I thought i was old but Mick, cooking on a black range, TV in its infancy, wow. No need for apologies, love your posts old guy.

To Mick on Monotype and others

Well, yes, even in this Great Southern Land (a Continent which is one nation with no border but the sea) we talk about South America and North America, even though we have heard of the United States. At present we are doing that, talking to each other.

I have much enjoyed reading briar press comment, learned a few things. Even that there are some different kinds of printing.


to all

Typehigh is typehigh, .918, and that’s that.


Alan, that is unless you are in Germany, France, Italy, the Netherlands, Spain, etc.


to kimaboe and platenprinter

Do you use more than one typehigh, but I acknowledge my failure to remember that there are several; maybe some printers use presses of different standards in the one shop?

At a small town (Coonabarabran) in New South Wales, Australia, one Linotype was fitted for use with Rogers Rule System matrices, while the others used normal drive-depth matrices. But if a few of the wrong matrices accidentally got into the wrong machine, sometimes the blunder stood out very well, and proofreading usuallly showed up the vice-versa error. All their typehighs were meant to be standard, .918.
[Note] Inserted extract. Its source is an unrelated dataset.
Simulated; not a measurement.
{"formula": "C7H5KOS", "space_group": "C2/c", "property": "one free layer's structure and bands, and the energy to peel it off the crystal", "method": {"name": "r²SCAN+rVV10, with HSE06 for the gap that is marked so", "program": "dft", "known_error": "In our tests its exfoliation energies lay within the wide scatter of measurements for three crystals and 35% under the one measurement for a fourth, the gaps of 11 monolayers were on average a fifth narrower than tunnelling spectra give on a substrate (which itself narrows them), and the ionisation energies of three dichalcogenides were within 0.15 eV of the usual values on a substrate, so that with the narrow gaps their affinities came out 0.4 to 0.6 eV too large, while wide-gap BN's ionisation energy was 1.5 eV too small. Those tests were all without HSE06."}, "notes": ["X lies along the layer's a, and Y along its b.", "The layer's values leave out spin–orbit coupling.", "The shortest contact between the crystal's layers is H–H.", "The layer was relaxed with about 14 Å of vacuum between its images, keeping its symmetry, and wasn't tested for distortions or unstable vibrations. Its cell is converged to about 0.3% by its stress, with any steps made between relaxations in fixed cells.", "The space group and the ground state are the bulk crystal's, as are the sizes of the errors in the later notes, though their warnings about the method hold for the layer too.", "The remaining notes are on the crystal's structure and ground state.", "The gap in r²SCAN+rVV10 is typically 20 to 30% too narrow, by our tests."], "caution": "Some of these results are doubtful; see the notes after them.", "structure": {"free_layer": {"layer_group_in_its_standard_setting": "p2/b11", "cell": {"a": 4.024, "b": 11.747, "gamma": 90.0}, "columns": ["element", "x", "y", "height_Å"], "atoms": [["K", 0.3587, 0.3796, -1.262], ["K", 0.6413, 0.8796, -1.262], ["K", 0.3587, 0.1204, 1.262], ["K", 0.6413, 0.6204, 1.262], ["H", 0.4123, 0.2846, -7.25], ["H", 0.5877, 0.7846, -7.25], ["H", 0.4194, 0.5859, -6.769], ["H", 0.5806, 0.0859, -6.769], ["H", 0.0814, 0.3925, -5.577], ["H", 0.9186, 0.8925, -5.577], ["H", 0.4198, 0.996, -4.619], ["H", 0.5802, 0.4961, -4.619], ["H", 0.0805, 0.8018, -3.459], ["H", 0.9195, 0.3018, -3.459], ["H", 0.0805, 0.6982, 3.459], ["H", 0.9195, 0.1982, 3.459], ["H", 0.4198, 0.5039, 4.619], ["H", 0.5802, 0.0039, 4.619], ["H", 0.0814, 0.1075, 5.577], ["H", 0.9186, 0.6075, 5.577], ["H", 0.4194, 0.9141, 6.769], ["H", 0.5806, 0.4141, 6.769], ["H", 0.4123, 0.2154, 7.25], ["H", 0.5877, 0.7154, 7.25], ["C", 0.3408, 0.2449, -6.315], ["C", 0.6592, 0.7449, -6.315], ["C", 0.4339, 0.133, -6.048], ["C", 0.5661, 0.6331, -6.048], ["C", 0.1582, 0.3057, -5.374], ["C", 0.8418, 0.8057, -5.374], ["C", 0.3459, 0.0826, -4.845], ["C", 0.6541, 0.5826, -4.845], ["C", 0.0686, 0.255, -4.173], ["C", 0.9314, 0.755, -4.173], ["C", 0.1622, 0.1432, -3.893], ["C", 0.8378, 0.6432, -3.893], ["C", 0.0716, 0.0836, -2.622], ["C", 0.9284, 0.5836, -2.622], ["C", 0.0716, 0.4164, 2.622], ["C", 0.9284, 0.9164, 2.622], ["C", 0.1622, 0.3568, 3.893], ["C", 0.8378, 0.8568, 3.893], ["C", 0.0686, 0.245, 4.173], ["C", 0.9314, 0.745, 4.173], ["C", 0.3459, 0.4174, 4.845], ["C", 0.6541, 0.9174, 4.845], ["C", 0.1582, 0.1943, 5.374], ["C", 0.8418, 0.6943, 5.374], ["C", 0.4339, 0.367, 6.048], ["C", 0.5661, 0.8669, 6.048], ["C", 0.3408, 0.2551, 6.315], ["C", 0.6592, 0.7551, 6.315], ["O", 0.1484, 0.9814, -2.51], ["O", 0.8516, 0.4814, -2.51], ["O", 0.1484, 0.5186, 2.51], ["O", 0.8516, 0.0186, 2.51], ["S", 0.1312, 0.6569, -1.359], ["S", 0.8688, 0.1569, -1.359], ["S", 0.1312, 0.8431, 1.359], ["S", 0.8688, 0.3431, 1.359]], "relaxed_in": "r²SCAN+rVV10"}, "bulk_crystal": {"cell": {"a": 30.821, "b": 4.013, "c": 11.699, "beta": 98.32}, "sites": [["K", "8f", 0.0409, 0.1399, 0.1361], ["H", "8f", 0.1144, 0.4316, 0.7409], ["H", "8f", 0.1514, 0.0906, 0.5675], ["H", "8f", 0.1844, 0.4027, 0.1803], ["H", "8f", 0.2228, 0.0669, 1.0094], ["H", "8f", 0.2395, 0.087, 0.3149], ["C", "8f", 0.0861, 0.4291, 0.4501], ["C", "8f", 0.1281, 0.3371, 0.4079], ["C", "8f", 0.1377, 0.4236, 0.2989], ["C", "8f", 0.1592, 0.1586, 0.4831], ["C", "8f", 0.1775, 0.3322, 0.2654], ["C", "8f", 0.199, 0.0702, 0.45], ["C", "8f", 0.2083, 0.1563, 0.3409], ["O", "8f", 0.0819, 0.3536, 0.551], ["S", "8f", 0.0451, 0.3681, 0.8594]], "relaxed_in": "r²SCAN+rVV10", "starting_structure": "a measured one from the Crystallography Open Database"}}, "values": {"exfoliation_energy_meV_per_Å2": 10.8, "exfoliation_energy_meV_per_atom": 8, "layer_band_gap_eV": 2.66, "layer_gap_is_direct": null, "layer_least_direct_gap_eV": 2.67, "layer_least_direct_gap_at": "Γ", "layer_band_gap_hse06_eV": 3.53, "layer_ionisation_energy_eV": 4.82, "layer_electron_affinity_eV": 2.16, "layer_magnetic_order": "none", "layer_thickness_between_outermost_nuclei_Å": 14.5, "layer_strain_when_freed_percent": {"least": 0.3, "greatest": 0.4}, "layer_spacing_in_the_crystal_Å": 15.25, "shortest_contact_between_layers_Å": 2.26}, "ground_state": {"method": "r²SCAN+rVV10", "program": "dft", "energy_above_hull_meV_per_atom": 159, "magnetic_order": "none"}, "notes_on_the_results": {"notes": ["The layer's gap comes out indirect, with its valence top at X and its conduction bottom at Γ, but by under 0.1 eV, too little for the method to settle.", "In HSE06, by the DFT code, at the same positions and without spin–orbit coupling, the layer's gap is 3.53 eV, direct or nearly so. The crystal's gap in HSE06 is 3.49 eV."]}, "run_times": {"this_property": ["r²SCAN+rVV10 single point, 11 runs (60 atoms): from 8 s (24 k-points) to 18 s (12 k-points, cell with vacuum) on 16 vCPUs (AMD EPYC), summing to 2.5 min.", "r²SCAN+rVV10 relaxation in a fixed cell, 7 runs (60 atoms): from 25 s (24 k-points, 9 steps) to 47 s (12 k-points, cell with vacuum, 10 steps) on 16 vCPUs (AMD EPYC), summing to 4.4 min.", "r²SCAN+rVV10 single point with band energies, 2 runs (60 atoms, 12 k-points, cell with vacuum): 38 s (bands at 40 k-points) and 41 s (bands at 29 k-points) on 16 vCPUs (AMD EPYC).", "HSE06 single point with band energies, 2 runs (60 atoms): 35 s (20 k-points, bands at 1 k-point) and 53 s (6 k-points, bands at 4 k-points, cell with vacuum) on 32 vCPUs (AMD EPYC).", "Together these used 3.0 vCPU-hours."]}}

There was a trick which produced a linotype slug slightly over typehigh, sometimes the compositor became aware of what had happened, and abused the linotype operator accordingly. But it’s a dangerous trick, similar to deliberately introducing a mis-spelling of a person’s name into ordinary text. We tried to ban such tricks. One lino operator inserted an insult to a football player, forgot to correct it, next morning went to editor to confess.

The Prime Minister of Australia at one time had the name of Menzies, originally pronounced Mingays (like Chumley for Cholmondelay), so he was given the nickname of Ming the Merciless, from a movie serial which was popular with the kids as science fiction. Of course, the journalists used the slug (catchline) of MING which we tried to explain was dangerous because occasionally a slugname line was left in the forme.


Alan, I do actually have fonts of varying type heights, usually not too much of a problem as a little bit of make-ready will sort that out.

This is an international forum, few things fit “…and that is that” :)


In case anyone is looking for it online, the book ‘The Practice of Presswork’ (Pittsburgh 1919) recommended in one of the many useful posts in this thread is by Craig Spicher, not Spicer. Another old text I have found useful (as a rank beginner) is the two volumes of ‘Modern Printing’ by John Southward (I have the 6th edition of Vol 1, Leicester 1933 and 4th ed. of Vol. 2, London 1922). These are particularly useful in their very detailed descriptions of equipment, which helps a lot when trying to understand stuff for sale on eBay etc. Southward’s books are perhaps easier to find in Australia, with its British heritage, than in the USA.